Everyday I hold in my emotions and try very hard to prepare for the inevitable day when she will have to leave me. Everyday I learn more and more about paying attention to the small things that she so innocently sees on her daily walks. It is because of her that I really understand the meaning of stopping to smell the roses and to get up and keep going even though you may not feel like it. Selfishly I am mad that I will have to endure the future days when her absence is felt within the confines of my heart. No matter how I prepare for the loss, it is by far going to be a very tall mountain to get over. In her eyes I can tell the things that she is thinking and everyday I receive more unconditional love and it feeds me the strength to know we are connected through an energy unseen by everyone else.

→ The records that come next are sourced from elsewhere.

HSE06@PBE gives HfSiC2 (space group P63mc) (pressurized to 7.5 GPa) a calculated smallest direct gap of 1.757 eV.

DFT (r2SCAN) predicts that In6PAs4Sb (space group Pm) (-2% biaxial strain in the (001) plane) has a volume of 28.3 Å³/atom.

DFT (PBE) predicts that MnFe2PtNi8 (space group P4mm) has a volume of 11.7 Å³/atom.

PET-OMat-S (machine-learned potential) gives NiAl (space group P4/mmm) (at the lattice parameters of TiAl) an elastic constant C44 of 11.14 GPa, a Poisson's ratio (Hill average) of 0.242, a longitudinal speed of sound in a polycrystal of 3.829 km/s, a transverse speed of sound in a polycrystal of 2.233 km/s and an elastic Debye temperature of 291.3 K. Experimentally, unstrained NiAl (Pm-3m) has a Poisson's ratio of 0.313 (298 K).

optB86b-vdW gives SnBi (space group Fm-3m) (remark: doubtful) a mean Fermi velocity of 12.85 10⁵ m/s.

SCAN gives Cd2STe (space group P3m1) (+1.5% biaxial strain in the (0001) plane) a calculated smallest direct gap of 0.426 eV.

PET-OMAD-S (machine-learned potential) predicts that TaTiN2 (space group P-6m2) has a lowest optical phonon at the zone centre (negative if imaginary) of 188.8 cm⁻¹.

DFT (PBEsol) predicts that CoNi4Pd5 (space group P-6m2) (remark: doubtful) has a formation energy of 0.10 eV/atom.

DFT (PBE) predicts that a sheet of IrAsI (+1.5% biaxial strain in its plane) has a calculated band gap of 0.00 eV.

r2SCAN+rVV10 gives MoRu3 (space group Pm-3m) a volume of 14.0 Å³/atom.

rev-vdW-DF2 gives HgB2CSi (space group Pmn21) a density of states within about 0.2 eV of the Fermi level of 0.130 states/eV per atom.

DFT (PBEsol) gives anduoite (RuAs2) (biaxially strained by +2.4% in the (001) plane) a longest distance from As to its first shell of neighbours of 2.559 Å and a strain normal to the (001) plane of -1.170 %.

LDA (VWN) predicts that Cu6ZnGe (space group P-6m2) (biaxially strained by +1.6% in the (0001) plane) has a density of states within about 0.2 eV of the Fermi level of 0.322 states/eV per atom.

DFT (r2SCAN) gives ZrCo3B2 (space group P6/mmm) a lowest optical phonon at the zone centre (negative if imaginary) of 146.9 cm⁻¹.

DFT (r2SCAN) gives Ga3InN4 (space group Cm) a hole mass (harmonic mean over directions) of 0.390 m_e.

EAM (force field) predicts that TiW4 (space group Fmmm) (biaxially strained by -0.8% in the (001) plane) has an energy relative to the unstrained cell of 3.245 meV/atom and a mean in-plane stress, positive in tension of -4.075 GPa.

The same things goes for anyone who has a companion of the canine genre.
These little wonders and truths all combine to form a better understanding of what life is all about to me, at least in this next stage of development. Gone are the days of immense chaos and stresses that seemed all so important and necessary. I often why wonder why it takes so long to figure out that paying attention to the smallest little thing can produce amazing revelations and insight into the tomorrows of your life. Now I take the time to remove the details that inflict and disrupt my mind and try to replace them with complacent ideas that mean much more than having to achieve more.
I have come to realize that my little wonders of today will be the realities of my tomorrow. I must admit that at times I am still confused and lost in the emotions of trying to figure out where to go next but then I look down at the figure laying on the floor, who sees me looking at her. Ever so gently she lifts her paw to signal me to come join her in a relaxing moment and put away the complex thoughts that are confusing me. As I slide down off my chair and remove my glasses her outstretched legs once again reach for me and I lay my head on her shoulders and my whole world melts away just hearing her breathe. She is totally unaffected by human responsibilities and enjoying the calmness and laying low for a while just letting time just move the moments are they are to be.

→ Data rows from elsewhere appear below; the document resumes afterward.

Formula & Space group & Functional & Result & experimental value \\
\hline
BaMgCd₄P₄ & P3̄m1 & DFT-HSE06 & theoretical Eg (direct) 1.23 eV; theoretical fundamental gap including spin–orbit effects 1.11 eV & - \\
GeTe₂Se₂S₆O₁₈F₆ & P1̄ & HSE06+D3 & theoretical Eg (direct) 2.09 eV; mass density 3.11 g/cm³; signed distance to the hull of all other phases (positive above) 27 meV atom⁻¹ & - \\
Ca₂TiO₄ & Fd3̄m & DFT-HSE06 & theoretical Eg (direct) 5.86 eV; mass density 3.40 g/cm³; signed distance to the hull of all other phases (positive above) 105 meV atom⁻¹ & - \\
Mg₂HgTe₃ & P6₁ & DFT-HSE06 & theoretical Eg (direct) 2.03 eV & - \\
zinc-blende CdTe & F-43m & HSE06+D3 & theoretical Eg (direct) 1.69 eV; mass density 5.96 g/cm³; signed distance to the hull of all other phases (positive above) -250 meV atom⁻¹ & band gap 1.5 eV (zinc blende), density 5.85 g/cm³ (polycrystal, hot-pressed) \\
Li₂Ti₅Mo₃O₂₀ & Pnc2 & r2SCANh & theoretical Eg (direct) 2.40 eV; theoretical fundamental gap including spin–orbit effects 2.40 eV; mass density 4.56 g/cm³; signed distance to the hull of all other phases (positive above) 31 meV atom⁻¹ & - \\
Sn₂₃O₄₄ & P2/m & DFT-HSE06 & theoretical Eg (direct) 2.70 eV & - \\
LiCuAl₇O₁₄H₅ & R3m & DFT-HSE06 & theoretical Eg (direct) 4.18 eV & - \\
BeSiB₂N₄ & Pmn2₁ & DFT-HSE06 & theoretical Eg (direct) 6.59 eV; mass density 3.41 g/cm³; signed distance to the hull of all other phases (positive above) 147 meV atom⁻¹ & - \\
BeGa₂O₄ & Pnma & DFT-HSE06 & theoretical Eg (direct) 5.40 eV; mass density 5.60 g/cm³; signed distance to the hull of all other phases (positive above) 11 meV atom⁻¹ & - \\
Ca₂InGa₂GeSi₂O₁₂F & P2₁/m & DFT-HSE06 & theoretical Eg (direct) 5.20 eV & - \\
ZnSb₂ & P2₁/c & DFT-HSE06 & theoretical Eg (direct) 0.91 eV & - \\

Calculated properties

TaWMo2P4 in P3m1, (11-20) surface, 4.8 Å film
functional: optB88-vdW
average DOS within approximately ±0.2 eV of the Fermi level: 0.509 states/eV per atom

ZrBi in P213, neutral Zr interstitial, 32-atom cell
functional: HSE06
average DOS within approximately ±0.4 eV of the Fermi level: 0.447 states/eV per atom

AuPt3Sb8 in No. 148, Si(Sb) (next to 1 Au, 2 Pt and 1 Sb), 1 in 16
functional: r²SCAN+SOC
remark: doubtful: it includes the strain energy of another functional's geometry
substitutional energy: 0.24 eV

(1 1 0) CoNi2Pd surface in No. 123, 7.3 Å film
functional: PBEsol
surface energy: 2.32 J m⁻²

BiSc4Se3 in No. 47, V(Se)^{0} (site 1 of 2), 32-atom cell, from the pure elements
functional: HSE06
remark: doubtful: it includes the strain energy of another functional's geometry
E_f: 4.11 eV

Pb2FeTaO6 in I4/m, (100) surface, 11.2 Å film
functional: r2SCAN
remark: not the ground state
electron affinity (EA): 4.42 eV

PtPdAgB in R3m, (11-20) surface, 9.2 Å film
functional: MGGAC
E_vac − EF: 4.57 eV

Al4NiRh5 in No. 123, V(Rh)^{0} (site 1 of 3), 40-atom cell, from the pure elements
functional: r2SCAN
E_f: 2.65 eV

Al3TaTi2 in No. 65
functional: MS-B86bl
average DOS within approximately ±0.2 eV of the Fermi level: 0.631 states/eV per atom

Zr2ZnAl, (100) film, about 11 Å thick ({110} on the underlying tetragonal axes), with In for the outermost Al
functional: vdW-DF2
average DOS within approximately ±0.2 eV of the Fermi level: 0.932 states/eV per atom

Au7Pd in No. 225
functional: EAM (force field)
shear modulus (VRH average): 30.50 GPa
Young's modulus (Voigt–Reuss–Hill average): 86.37 GPa
C11: 192.4 GPa
C12: 159.9 GPa
C44: 46.44 GPa
Poisson's ratio (Hill): 0.416

PtRh2 in No. 164, V(Pt)^{0}, 27-atom cell
functional: r2SCAN
average DOS within approximately ±0.4 eV of the Fermi level: 1.410 states/eV per atom

AlInSb2 in No. 160, Zn(Al) (site 2 of 2), 1 in 8
functional: rVV10
remark: doubtful: it includes the strain energy of another functional's geometry
substitutional energy: 0.36 eV

(1 1 0) CdS3Zn2 surface in No. 36, 11.7 Å film
functional: HSE06@PBE
E_vac − E_VBM: 6.79 eV

Co6NiAgCu4 in Cm
functional: r2SCAN
calculated Eg: 0.00 eV

Ti2MoCo in P4/mmm
functional: r2SCAN
magnetic moment: 0.12 μ_B/atom

MgSiTe4Tl2 in No. 121
functional: PBEsol
calculated Eg: 0.41 eV

Ca2O6PdPt in No. 149
functional: HSE06
enthalpy of formation: -1.52 eV per atom

Zr2VC in P63/mmc, (11-20) surface, 4.8 Å film
functional: PBEsol
calculated Eg: 0.00 eV

Ir5Ta3 in No. 65, Ag(Ir) (site 1 of 3), 1 in 20
functional: r2SCAN
unit-cell parameter a: 7.696 Å
b: 8.091 Å
unit-cell edge length c: 3.989 Å
avg. dopant–NN distance (12 neighbors): 2.837 Å
lattice volume change on a per-atom basis: 0.543 %

Ba3SrAs in R-3m, Rb substituting for Ba, 1 in 21
functional: HSE06
average DOS within approximately ±0.4 eV of the Fermi level: 0.870 states/eV per atom

In2CrTeO8 in Cmmm, (010) surface, 6.9 Å film
functional: MS0
E_vac − E_VBM: 7.22 eV

(1 0 0) CsO4OsRb surface in No. 82, 6.6 Å film
functional: r2SCAN
calculated minimum vertical band gap: 1.515 eV

L12 Fe3Pt
functional: HSE06
average DOS within approximately ±0.4 eV of the Fermi level: 0.620 states/eV per atom
spin polarisation of the electronic states near the Fermi level: -72.36 %
largest single-site spin moment (m_max): 3.299 Bohr magnetons
lab value: ordered moment = 2.7 μB (for Fe)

I feel her warmth on my cheek and feel at peace once again.... reminding me to take more time and experience the pleasantries of just being. Occasionally we both doze off for a while and when I awaken I seemed to have misplaced the reasons for feeling tense. I recognize what I have and where I have been more and more everyday and having her by my side has been the joy of not having to be alone through my transition to the tomorrows.

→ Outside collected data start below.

| compound | system | theory | remark | result |
|---|---|---|---|---|
| isolated neutral Pd–Au atom pair | lowest electronic state found, relative to the separate atoms | scalar-relativistic r2SCAN | not checked against measurements | interatomic potential energy U(r) at r = 0.9 Å 448.5 eV; interatomic potential energy U(r) at r = 1 Å 279.6 eV; interatomic potential energy U(r) at r = 1.1 Å 178.0 eV; interatomic potential energy U(r) at r = 1.2 Å 114.6 eV; interatomic potential energy U(r) at r = 1.3 Å 74.18 eV; interatomic potential energy U(r) at r = 1.4 Å 47.18 eV |
| F/m-ZrO₂(001), hydroxylated, 7.5 bridging OH nm⁻² | coverage 0.93 per nm² | RPBE-D3//r2SCAN+rVV10 | not checked against measurements; a bond of the surface opens | adsorption energy (negative if bound) -2.46 eV; adsorption energy referenced to half a gas-phase F₂ molecule -1.48 eV |
| W (110), bare | inhibitor layer of HCOOH (bound by HCOOH → CHO2* + ½ H2), 1.48 nm² cell | optB88-vdW//r2SCAN+rVV10 | r2SCAN+rVV10 missed its lab check on layers' densities and losses; its electronic state is in doubt; the full layer is bonded otherwise than a lone molecule | θ_sat, until sites run out or further molecules gain over 1.8 eV less than the first 7.4 molecules per nm² |
| gas-phase dissociation SiH3(NEt2) → SiH2(NEt2) + H | - | ωB97M-V//ωB97X-D3(BJ) | not checked against measurements | D_0 3.79 eV |
| the reaction NH2* + O* → NH* + OH* on Si-terminated MnP-type RhSi(011) (axes b < a < c) | - | harmonic transition-state theory on r2SCAN+rVV10//rev-vdW-DF2 | the same calculation in rev-vdW-DF2 missed its lab check on barriers | log₁₀(k1/s⁻¹), forward step, per site with θ = 1 for each adsorbed reactant, T = 200 °C 11.0; log₁₀(k1/s⁻¹), forward step, per site with θ = 1 for each adsorbed reactant, T = 300 °C 11.4; log₁₀(k1/s⁻¹), forward step, per site with θ = 1 for each adsorbed reactant, T = 400 °C 11.6; log10 of the reverse rate coefficient in s⁻¹ per surface site at 300 °C, for unit coverages of the reacting species 13.1 |
| a-In–Ga–Zn–O with cation ratio In:Ga:Zn = 4:1:1 | O atom (bonded to 3 In; 3.38 Å from the defect) at interstitial H (charge -1; as H on metal; nearest metals In at 1.9 Å, In at 2.1 Å, In at 2.9 Å, In at 3.0 Å and Zn at 3.4 Å) | HSE06 on r2SCAN geometries | such values missed their lab check; a learned potential made the glass; usually not the lowest form at this charge | C_Q (e²qQ/h) of ¹⁷O 3.60 MHz |
| zinc-blende SiGe | Si vacancy (V(Si)), an ordered alloy, charge -2, spin 1, about C3v symmetry, nucleus: Ge with 4 Si at 2.40 to 2.42 Å, 4.12 Å from the atom with the most spin, mean of 6 alike | PBEsol on HSE06 geometries | the ground state is unsure; the isotropic part lacks core polarization | ⁷³Ge isotropic HF parameter a -3.31 MHz; anisotropic ⁷³Ge hyperfine coupling constant b (A∥ = a + 2b) -0.79 MHz |
| H at a (11-23)[1-100] STGB in hcp Ru | 1.21 solute atoms per nm² | PBEsol | the same calculation in r2SCAN missed its lab check | impurity segregation energy at its preferred segregation site, relative to its preferred site in bulk ruthenium (negative if bound) -0.25 eV |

It's all in the thoughts that create the little wonders that end up shaping our futures. In a great way she saved me from myself and the destructive mind games I played. Each night as I carry her up the stairs to another night of sleep and rejuvenation, I look down at her sleeping by my bedside, and the wonder of our tomorrow hovers keeping me safe and hopeful that I will receive that dog kiss in the morning as we make our way outside to once again smell the scents of the new day.